Brief: According to the text on DLP systems, which type of DLP controls physical transfers such as USB copying, CD/DVD burning and printing?
### Passage ###
DLP is a technology developed to prevent data leaks and ensure the secure protection, sharing and processing of private and sensitive data in organizations. DLP systems are used in four environments: Network, Endpoint, Storage and Cloud. The data in these environments are protected against data breaches by providing monitoring and protection in every environment of storage, processing, transmission by using DLP technology [17]. The solutions offered by DLP systems in four different environments and which data sources these environments provide monitoring and protection strategies are shown in Fig. 2.

Fig. 2. DLP types and protection areas

DLP types provide protection of sensitive and private data in network, endpoint, cloud and storage environments at network and device level. Each DLP type has advantages and disadvantages specific to these environments while providing protection for data transmitted to different environments [18]. The features, advantages and disadvantages of DLP types are given comparatively in Table 2.

Table 2. Comparison of DLP types and their characteristics

DLP Type

Features

Advantages

Disadvantages

Network DLP

  •    Monitors data transfer over the network using SMTP/TLS, HTTP/HTTPS, IM and FTP protocols.

  •    Controls email and web traffic.

Controls all data flow on the network

It cannot monitor in-device movements that do not take place over the network.

Endpoint DLP

  •    It monitors data on endpoints such as laptops and desktops.

  •    Controls physical transfers such as USB copying, CD/DVD burning, printing.

Prevents user-induced data loss on devices.

Since it only works on a device-by-device basis, it cannot monitor data movements in network traffic.

Storage DLP

  •    Monitors data stored in file servers, databases and repositories.

  •    It discovers and controls data that is unprotected or whose ownership is unclear.

It detects confidential data in systems that store large amounts of data and prevents unauthorized access to this data.

It cannot track dynamic data movements or user-based actions.

Cloud DLP

  •    Ensures that only authorized applications have access to sensitive data stored in the cloud.

  •    Does not allow unencrypted data to be uploaded to the cloud.

Ensures data security by restricting unauthorized access to data in cloud environments.

It is ineffective for data where cloud systems are not used. Also, the presence of encryption requirements can affect the performance of the system.

DLP systems provide solutions for unauthorized use, monitoring and protection of sensitive data. DLP systems have three main features. First, they can analyze the content of the data and the surrounding context. Second, they can be used to protect sensitive data in different situations such as use and rest [19]. The third is the ability to protect data through actions such as informing, inspecting, blocking, encrypting and quarantining. Traditional security systems are less dependent on the actual content of the data. In these systems, security breaches cannot be tracked in real time. The fact that DLP systems depend on the content of the data and have the ability to track data breaches in real time makes the use of DLP mandatory in organizations [20].

DLP systems prevent data leaks by providing protection for both structured and unstructured data. Structured data is data that is created according to a specific format and layout and can be easily searched and analyzed. This data is stored in software with a specific format, such as databases, word or pdf files, spreadsheets, etc. Unstructured data is data that does not have a specific layout or format structure. These free-format data such as text, images, videos, etc. can be found in file systems, e-mail, social media content, documents and presentation files. Unstructured data is more difficult to search, analyze and preserve than structured data because it can come in a wide variety of formats. If DLP systems are used to protect both structured and unstructured data, data classified as sensitive can be defined in three different states: at rest, in use and in motion [21].
### Source information ###
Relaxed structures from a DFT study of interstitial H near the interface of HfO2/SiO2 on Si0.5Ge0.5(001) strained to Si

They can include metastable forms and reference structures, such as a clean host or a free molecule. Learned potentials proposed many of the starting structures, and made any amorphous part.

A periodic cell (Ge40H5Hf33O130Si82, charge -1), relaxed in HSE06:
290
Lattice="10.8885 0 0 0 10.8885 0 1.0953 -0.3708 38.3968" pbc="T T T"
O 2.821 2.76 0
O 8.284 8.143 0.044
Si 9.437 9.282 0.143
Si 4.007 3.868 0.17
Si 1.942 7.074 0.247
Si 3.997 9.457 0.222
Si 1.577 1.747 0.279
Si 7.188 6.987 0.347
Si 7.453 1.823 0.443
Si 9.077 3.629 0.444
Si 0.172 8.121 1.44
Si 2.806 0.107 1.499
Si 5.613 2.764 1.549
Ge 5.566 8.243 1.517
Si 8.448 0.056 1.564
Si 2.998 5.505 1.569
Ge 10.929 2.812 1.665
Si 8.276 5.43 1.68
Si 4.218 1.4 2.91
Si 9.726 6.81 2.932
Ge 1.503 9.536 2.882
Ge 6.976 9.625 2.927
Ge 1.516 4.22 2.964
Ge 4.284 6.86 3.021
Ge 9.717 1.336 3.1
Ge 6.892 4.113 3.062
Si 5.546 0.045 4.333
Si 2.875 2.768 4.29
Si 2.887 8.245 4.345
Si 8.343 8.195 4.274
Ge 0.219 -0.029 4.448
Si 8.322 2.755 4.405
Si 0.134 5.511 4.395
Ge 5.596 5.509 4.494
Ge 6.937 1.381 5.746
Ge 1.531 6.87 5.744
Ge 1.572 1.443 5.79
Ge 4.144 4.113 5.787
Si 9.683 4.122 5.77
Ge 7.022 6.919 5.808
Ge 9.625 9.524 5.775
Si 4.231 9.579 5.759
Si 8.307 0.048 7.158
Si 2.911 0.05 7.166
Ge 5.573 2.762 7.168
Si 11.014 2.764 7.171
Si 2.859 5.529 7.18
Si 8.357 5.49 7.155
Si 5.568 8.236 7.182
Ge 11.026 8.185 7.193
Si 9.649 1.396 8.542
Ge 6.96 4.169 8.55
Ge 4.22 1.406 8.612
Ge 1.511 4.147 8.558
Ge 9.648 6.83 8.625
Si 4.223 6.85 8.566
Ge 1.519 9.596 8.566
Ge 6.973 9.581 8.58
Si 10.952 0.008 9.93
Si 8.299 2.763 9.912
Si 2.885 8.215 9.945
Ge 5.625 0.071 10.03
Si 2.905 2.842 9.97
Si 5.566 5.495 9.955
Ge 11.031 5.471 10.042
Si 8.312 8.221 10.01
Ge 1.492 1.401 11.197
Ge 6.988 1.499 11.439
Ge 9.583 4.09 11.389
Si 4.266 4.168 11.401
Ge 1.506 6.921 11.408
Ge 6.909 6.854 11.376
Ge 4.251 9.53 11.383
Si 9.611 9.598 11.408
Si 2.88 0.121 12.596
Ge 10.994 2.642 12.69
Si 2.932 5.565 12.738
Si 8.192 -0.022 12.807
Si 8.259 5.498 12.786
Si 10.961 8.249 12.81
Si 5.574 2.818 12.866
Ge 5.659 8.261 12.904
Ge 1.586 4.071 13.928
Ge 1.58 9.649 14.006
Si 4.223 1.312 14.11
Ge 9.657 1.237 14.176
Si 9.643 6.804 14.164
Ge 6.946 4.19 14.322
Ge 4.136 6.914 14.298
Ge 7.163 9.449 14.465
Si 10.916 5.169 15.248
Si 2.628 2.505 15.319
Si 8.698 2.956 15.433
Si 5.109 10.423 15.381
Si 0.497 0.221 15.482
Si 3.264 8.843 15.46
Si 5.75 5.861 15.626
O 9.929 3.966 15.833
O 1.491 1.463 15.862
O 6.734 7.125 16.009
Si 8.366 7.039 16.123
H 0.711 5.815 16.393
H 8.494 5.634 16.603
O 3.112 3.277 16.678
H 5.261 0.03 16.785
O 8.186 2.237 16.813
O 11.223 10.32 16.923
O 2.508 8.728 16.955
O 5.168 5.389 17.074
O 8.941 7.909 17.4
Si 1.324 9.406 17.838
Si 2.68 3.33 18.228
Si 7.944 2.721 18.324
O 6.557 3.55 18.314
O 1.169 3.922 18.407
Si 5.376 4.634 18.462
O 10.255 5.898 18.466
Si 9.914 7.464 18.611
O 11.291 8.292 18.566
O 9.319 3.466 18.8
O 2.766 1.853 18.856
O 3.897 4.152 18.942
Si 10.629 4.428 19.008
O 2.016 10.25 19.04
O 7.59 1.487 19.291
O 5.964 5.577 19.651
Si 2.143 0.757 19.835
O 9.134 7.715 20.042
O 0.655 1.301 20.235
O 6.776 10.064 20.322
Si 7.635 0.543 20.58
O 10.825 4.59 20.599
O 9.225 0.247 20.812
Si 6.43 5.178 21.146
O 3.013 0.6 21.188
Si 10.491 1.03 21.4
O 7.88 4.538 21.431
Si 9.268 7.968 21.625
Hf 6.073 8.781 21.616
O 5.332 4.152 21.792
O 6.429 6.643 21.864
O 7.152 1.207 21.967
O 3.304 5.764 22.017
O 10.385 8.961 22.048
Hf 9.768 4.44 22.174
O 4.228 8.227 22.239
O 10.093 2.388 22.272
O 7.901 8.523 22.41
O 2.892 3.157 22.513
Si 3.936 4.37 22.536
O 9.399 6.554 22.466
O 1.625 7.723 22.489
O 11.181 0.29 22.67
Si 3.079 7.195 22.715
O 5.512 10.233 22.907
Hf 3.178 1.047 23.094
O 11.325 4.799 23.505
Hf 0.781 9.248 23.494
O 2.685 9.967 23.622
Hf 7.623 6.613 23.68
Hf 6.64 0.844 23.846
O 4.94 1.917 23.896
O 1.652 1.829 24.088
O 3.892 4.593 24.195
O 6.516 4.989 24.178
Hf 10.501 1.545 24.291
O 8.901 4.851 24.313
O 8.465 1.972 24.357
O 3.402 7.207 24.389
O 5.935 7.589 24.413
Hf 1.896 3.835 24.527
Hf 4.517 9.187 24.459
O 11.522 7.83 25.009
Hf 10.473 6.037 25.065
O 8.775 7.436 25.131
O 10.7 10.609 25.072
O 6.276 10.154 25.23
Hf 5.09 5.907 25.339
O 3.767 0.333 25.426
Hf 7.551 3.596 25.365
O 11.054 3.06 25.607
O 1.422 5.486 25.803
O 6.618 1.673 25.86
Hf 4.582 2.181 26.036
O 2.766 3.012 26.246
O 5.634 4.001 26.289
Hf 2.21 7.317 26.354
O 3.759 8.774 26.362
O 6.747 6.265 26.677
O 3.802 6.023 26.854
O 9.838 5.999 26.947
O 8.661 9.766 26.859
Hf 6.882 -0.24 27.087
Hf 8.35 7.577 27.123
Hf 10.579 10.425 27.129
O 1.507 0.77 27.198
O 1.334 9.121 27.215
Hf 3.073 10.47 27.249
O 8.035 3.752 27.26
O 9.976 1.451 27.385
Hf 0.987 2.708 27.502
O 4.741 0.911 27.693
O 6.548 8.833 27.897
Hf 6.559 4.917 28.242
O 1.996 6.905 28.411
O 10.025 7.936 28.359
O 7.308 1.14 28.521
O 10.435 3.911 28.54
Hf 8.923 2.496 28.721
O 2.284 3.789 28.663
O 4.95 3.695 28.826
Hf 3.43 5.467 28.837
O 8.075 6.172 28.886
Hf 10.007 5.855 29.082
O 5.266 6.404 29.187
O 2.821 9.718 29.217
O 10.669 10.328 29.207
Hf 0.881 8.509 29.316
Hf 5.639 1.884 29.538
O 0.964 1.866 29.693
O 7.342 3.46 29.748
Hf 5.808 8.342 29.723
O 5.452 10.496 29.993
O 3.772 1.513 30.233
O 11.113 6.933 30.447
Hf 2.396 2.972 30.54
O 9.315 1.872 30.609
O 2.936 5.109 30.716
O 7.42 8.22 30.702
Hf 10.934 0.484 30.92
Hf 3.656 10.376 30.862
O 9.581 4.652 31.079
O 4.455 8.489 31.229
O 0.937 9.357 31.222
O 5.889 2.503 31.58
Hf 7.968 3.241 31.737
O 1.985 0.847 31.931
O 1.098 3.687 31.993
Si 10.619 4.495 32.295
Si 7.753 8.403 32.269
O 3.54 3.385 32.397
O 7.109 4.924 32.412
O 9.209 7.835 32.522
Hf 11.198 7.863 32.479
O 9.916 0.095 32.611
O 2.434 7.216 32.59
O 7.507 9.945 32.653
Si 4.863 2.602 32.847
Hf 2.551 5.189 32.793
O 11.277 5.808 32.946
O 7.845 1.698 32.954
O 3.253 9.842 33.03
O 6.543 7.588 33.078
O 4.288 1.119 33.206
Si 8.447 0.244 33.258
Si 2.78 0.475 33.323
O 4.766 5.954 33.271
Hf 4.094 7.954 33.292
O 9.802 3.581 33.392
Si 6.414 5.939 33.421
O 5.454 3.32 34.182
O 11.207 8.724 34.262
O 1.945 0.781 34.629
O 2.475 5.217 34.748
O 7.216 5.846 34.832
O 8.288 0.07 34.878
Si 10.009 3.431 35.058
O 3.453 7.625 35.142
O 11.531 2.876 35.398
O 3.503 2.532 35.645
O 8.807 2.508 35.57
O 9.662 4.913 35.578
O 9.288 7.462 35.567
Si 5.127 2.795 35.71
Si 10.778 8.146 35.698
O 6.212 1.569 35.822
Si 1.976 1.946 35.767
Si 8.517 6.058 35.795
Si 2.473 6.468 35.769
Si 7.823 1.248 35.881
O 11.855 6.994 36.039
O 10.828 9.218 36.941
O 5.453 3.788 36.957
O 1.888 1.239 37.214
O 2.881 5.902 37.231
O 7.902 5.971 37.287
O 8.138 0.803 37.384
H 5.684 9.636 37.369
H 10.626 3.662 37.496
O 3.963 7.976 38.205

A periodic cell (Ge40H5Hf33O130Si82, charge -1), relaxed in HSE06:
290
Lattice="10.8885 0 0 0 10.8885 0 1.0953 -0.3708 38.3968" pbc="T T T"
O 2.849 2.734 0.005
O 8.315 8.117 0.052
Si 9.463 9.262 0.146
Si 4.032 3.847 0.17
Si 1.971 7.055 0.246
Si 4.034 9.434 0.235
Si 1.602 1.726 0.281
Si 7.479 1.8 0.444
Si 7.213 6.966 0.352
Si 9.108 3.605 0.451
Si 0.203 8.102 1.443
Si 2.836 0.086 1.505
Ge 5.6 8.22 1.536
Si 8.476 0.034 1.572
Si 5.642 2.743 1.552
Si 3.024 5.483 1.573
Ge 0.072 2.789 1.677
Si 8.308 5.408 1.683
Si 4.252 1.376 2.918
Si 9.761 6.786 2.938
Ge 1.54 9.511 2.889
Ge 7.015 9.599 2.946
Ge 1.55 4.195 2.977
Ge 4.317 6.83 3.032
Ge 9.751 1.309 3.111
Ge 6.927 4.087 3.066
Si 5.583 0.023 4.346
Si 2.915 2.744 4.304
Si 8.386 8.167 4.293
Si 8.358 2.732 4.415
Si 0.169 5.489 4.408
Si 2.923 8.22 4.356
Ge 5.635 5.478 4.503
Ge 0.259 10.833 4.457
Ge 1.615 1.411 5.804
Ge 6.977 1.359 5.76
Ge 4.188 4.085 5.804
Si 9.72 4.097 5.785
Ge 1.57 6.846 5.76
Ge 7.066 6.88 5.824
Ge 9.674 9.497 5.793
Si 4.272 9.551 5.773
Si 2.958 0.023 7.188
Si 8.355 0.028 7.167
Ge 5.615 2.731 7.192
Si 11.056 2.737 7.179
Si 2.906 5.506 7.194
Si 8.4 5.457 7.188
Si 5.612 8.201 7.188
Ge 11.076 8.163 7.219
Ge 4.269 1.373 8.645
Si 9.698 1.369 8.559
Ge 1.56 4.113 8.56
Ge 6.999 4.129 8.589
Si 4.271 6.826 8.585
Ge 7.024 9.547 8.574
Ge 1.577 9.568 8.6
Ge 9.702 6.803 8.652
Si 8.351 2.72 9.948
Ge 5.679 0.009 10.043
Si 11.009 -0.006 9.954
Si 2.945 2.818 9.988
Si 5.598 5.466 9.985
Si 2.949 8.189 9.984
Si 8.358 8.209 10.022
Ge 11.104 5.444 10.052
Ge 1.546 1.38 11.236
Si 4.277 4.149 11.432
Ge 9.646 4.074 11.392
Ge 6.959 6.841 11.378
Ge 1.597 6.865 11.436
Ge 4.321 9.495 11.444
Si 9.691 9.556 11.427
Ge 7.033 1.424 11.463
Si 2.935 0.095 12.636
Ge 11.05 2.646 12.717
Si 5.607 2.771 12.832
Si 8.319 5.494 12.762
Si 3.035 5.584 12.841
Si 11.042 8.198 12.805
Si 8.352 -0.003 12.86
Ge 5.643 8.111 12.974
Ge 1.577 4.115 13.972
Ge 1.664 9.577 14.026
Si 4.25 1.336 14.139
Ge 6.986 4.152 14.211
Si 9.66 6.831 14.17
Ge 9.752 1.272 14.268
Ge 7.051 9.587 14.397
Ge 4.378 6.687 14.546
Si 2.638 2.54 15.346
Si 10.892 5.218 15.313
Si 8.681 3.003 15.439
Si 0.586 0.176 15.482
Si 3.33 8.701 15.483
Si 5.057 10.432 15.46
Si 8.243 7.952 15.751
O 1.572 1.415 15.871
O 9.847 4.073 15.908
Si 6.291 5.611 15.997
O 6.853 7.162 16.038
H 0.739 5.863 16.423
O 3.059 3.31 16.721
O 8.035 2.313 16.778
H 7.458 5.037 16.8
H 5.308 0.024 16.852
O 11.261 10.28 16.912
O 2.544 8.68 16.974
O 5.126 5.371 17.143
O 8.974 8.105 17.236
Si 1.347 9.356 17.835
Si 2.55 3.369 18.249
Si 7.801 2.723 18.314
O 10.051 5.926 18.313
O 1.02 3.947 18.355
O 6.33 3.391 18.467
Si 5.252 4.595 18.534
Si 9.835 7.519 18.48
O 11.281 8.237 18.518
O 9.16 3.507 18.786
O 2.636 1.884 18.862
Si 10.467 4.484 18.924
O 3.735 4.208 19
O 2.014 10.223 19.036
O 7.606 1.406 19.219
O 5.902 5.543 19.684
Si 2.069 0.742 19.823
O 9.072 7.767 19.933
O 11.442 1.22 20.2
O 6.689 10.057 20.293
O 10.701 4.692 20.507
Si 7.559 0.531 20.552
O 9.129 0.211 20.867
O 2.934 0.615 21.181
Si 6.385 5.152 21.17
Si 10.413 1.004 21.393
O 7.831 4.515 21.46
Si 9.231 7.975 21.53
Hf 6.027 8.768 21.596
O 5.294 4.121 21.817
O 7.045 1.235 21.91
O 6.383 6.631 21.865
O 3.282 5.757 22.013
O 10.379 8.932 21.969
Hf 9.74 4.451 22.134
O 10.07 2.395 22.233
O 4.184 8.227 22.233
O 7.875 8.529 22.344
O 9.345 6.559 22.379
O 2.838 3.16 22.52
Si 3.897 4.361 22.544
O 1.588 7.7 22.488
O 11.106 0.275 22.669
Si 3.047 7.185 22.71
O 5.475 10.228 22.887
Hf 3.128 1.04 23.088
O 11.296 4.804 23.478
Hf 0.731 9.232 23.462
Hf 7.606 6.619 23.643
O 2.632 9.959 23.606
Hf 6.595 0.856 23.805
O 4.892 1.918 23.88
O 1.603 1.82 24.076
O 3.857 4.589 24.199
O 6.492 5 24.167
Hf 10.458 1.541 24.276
###
### Source information ###
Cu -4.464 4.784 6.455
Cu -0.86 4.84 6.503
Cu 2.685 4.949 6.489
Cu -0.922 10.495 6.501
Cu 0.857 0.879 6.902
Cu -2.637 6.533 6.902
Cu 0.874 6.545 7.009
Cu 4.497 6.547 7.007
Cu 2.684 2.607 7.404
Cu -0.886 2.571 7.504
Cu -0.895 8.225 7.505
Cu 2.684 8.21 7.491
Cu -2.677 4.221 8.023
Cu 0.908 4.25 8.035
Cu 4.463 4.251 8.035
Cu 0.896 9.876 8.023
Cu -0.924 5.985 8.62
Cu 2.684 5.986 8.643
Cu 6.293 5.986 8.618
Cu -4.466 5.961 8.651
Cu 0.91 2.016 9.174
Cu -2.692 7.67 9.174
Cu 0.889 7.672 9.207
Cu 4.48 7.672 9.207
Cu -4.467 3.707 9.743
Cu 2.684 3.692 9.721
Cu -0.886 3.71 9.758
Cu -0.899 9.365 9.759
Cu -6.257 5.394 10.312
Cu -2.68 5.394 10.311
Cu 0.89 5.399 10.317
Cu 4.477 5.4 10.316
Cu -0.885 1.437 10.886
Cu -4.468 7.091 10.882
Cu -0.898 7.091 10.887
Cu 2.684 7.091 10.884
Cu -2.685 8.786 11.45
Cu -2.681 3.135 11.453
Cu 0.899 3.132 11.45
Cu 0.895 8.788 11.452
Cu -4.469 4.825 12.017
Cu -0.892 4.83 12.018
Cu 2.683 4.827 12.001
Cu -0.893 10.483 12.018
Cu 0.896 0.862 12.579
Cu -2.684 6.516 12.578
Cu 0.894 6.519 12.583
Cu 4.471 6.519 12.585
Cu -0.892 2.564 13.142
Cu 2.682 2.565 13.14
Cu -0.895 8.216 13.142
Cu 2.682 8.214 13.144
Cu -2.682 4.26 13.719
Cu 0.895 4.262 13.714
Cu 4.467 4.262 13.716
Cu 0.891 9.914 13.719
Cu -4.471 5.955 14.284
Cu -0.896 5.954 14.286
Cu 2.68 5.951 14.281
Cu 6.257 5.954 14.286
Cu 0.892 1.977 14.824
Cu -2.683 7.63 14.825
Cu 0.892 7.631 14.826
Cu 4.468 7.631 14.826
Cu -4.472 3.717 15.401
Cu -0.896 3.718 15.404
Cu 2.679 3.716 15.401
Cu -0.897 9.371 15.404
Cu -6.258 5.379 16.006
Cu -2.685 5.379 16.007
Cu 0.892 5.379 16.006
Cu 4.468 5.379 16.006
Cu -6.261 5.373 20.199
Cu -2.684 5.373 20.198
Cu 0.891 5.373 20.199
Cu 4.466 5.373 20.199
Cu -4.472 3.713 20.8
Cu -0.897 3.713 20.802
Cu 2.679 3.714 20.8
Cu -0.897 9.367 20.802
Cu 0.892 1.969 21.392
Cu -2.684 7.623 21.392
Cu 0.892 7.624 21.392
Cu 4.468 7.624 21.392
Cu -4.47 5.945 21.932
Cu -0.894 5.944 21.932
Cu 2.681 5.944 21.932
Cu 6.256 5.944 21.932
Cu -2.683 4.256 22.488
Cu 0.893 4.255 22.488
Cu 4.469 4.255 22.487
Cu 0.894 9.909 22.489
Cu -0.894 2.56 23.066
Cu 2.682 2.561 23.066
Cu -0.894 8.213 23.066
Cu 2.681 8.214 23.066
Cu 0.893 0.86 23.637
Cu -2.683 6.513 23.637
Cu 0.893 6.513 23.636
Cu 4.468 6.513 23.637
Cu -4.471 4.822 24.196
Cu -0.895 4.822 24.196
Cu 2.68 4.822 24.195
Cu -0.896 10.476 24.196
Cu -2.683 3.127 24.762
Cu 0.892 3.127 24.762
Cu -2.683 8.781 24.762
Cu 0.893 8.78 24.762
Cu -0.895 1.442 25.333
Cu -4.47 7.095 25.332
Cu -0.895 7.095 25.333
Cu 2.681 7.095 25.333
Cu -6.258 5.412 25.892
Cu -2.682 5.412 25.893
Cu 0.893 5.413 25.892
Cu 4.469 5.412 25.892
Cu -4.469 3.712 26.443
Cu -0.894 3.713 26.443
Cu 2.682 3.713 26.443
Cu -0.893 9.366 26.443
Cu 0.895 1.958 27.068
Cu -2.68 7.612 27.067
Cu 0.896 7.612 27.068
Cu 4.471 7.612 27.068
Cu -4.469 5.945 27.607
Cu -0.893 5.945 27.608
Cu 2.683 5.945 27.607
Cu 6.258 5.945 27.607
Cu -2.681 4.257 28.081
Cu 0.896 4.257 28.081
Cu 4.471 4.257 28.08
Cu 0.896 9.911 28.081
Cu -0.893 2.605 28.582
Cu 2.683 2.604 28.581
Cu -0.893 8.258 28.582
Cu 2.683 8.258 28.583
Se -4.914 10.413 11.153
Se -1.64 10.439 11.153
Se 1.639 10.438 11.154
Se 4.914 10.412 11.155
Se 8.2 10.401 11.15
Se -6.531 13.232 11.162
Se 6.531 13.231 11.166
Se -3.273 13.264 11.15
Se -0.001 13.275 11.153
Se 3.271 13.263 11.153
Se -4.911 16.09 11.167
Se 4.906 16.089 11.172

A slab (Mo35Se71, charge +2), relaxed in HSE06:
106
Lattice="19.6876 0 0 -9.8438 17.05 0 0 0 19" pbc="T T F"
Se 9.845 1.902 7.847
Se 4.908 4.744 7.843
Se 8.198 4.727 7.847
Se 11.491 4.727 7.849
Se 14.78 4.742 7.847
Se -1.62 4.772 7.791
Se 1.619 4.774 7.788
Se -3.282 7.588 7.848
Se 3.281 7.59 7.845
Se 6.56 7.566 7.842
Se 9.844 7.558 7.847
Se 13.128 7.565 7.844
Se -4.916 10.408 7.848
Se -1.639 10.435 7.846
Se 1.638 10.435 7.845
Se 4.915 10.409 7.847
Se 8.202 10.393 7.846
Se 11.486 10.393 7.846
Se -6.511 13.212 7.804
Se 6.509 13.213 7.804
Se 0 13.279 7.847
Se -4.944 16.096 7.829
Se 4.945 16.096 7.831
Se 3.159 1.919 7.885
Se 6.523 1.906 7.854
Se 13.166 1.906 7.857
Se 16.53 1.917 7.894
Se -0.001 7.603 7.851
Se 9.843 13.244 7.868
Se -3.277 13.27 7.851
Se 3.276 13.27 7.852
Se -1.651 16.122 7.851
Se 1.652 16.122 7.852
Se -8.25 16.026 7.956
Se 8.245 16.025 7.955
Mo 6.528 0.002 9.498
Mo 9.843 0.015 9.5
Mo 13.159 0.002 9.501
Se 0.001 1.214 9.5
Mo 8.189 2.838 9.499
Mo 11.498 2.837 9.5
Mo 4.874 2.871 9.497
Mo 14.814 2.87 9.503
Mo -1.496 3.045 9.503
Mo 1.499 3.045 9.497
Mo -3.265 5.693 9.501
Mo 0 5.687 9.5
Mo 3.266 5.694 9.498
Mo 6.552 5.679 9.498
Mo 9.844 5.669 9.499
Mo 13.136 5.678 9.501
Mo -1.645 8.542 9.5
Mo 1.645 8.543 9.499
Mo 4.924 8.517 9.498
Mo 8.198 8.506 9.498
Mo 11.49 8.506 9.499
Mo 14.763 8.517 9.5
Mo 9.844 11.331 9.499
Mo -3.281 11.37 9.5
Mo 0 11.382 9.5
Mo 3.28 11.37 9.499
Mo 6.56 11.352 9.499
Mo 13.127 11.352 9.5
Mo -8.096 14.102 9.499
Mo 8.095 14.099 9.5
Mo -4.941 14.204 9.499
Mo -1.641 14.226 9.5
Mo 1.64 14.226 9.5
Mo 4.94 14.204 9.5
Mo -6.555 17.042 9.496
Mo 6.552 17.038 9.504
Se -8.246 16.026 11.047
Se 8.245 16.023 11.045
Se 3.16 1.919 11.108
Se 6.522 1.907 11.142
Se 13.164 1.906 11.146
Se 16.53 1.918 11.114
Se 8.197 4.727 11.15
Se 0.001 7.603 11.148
###
Problem solution: Endpoint DLP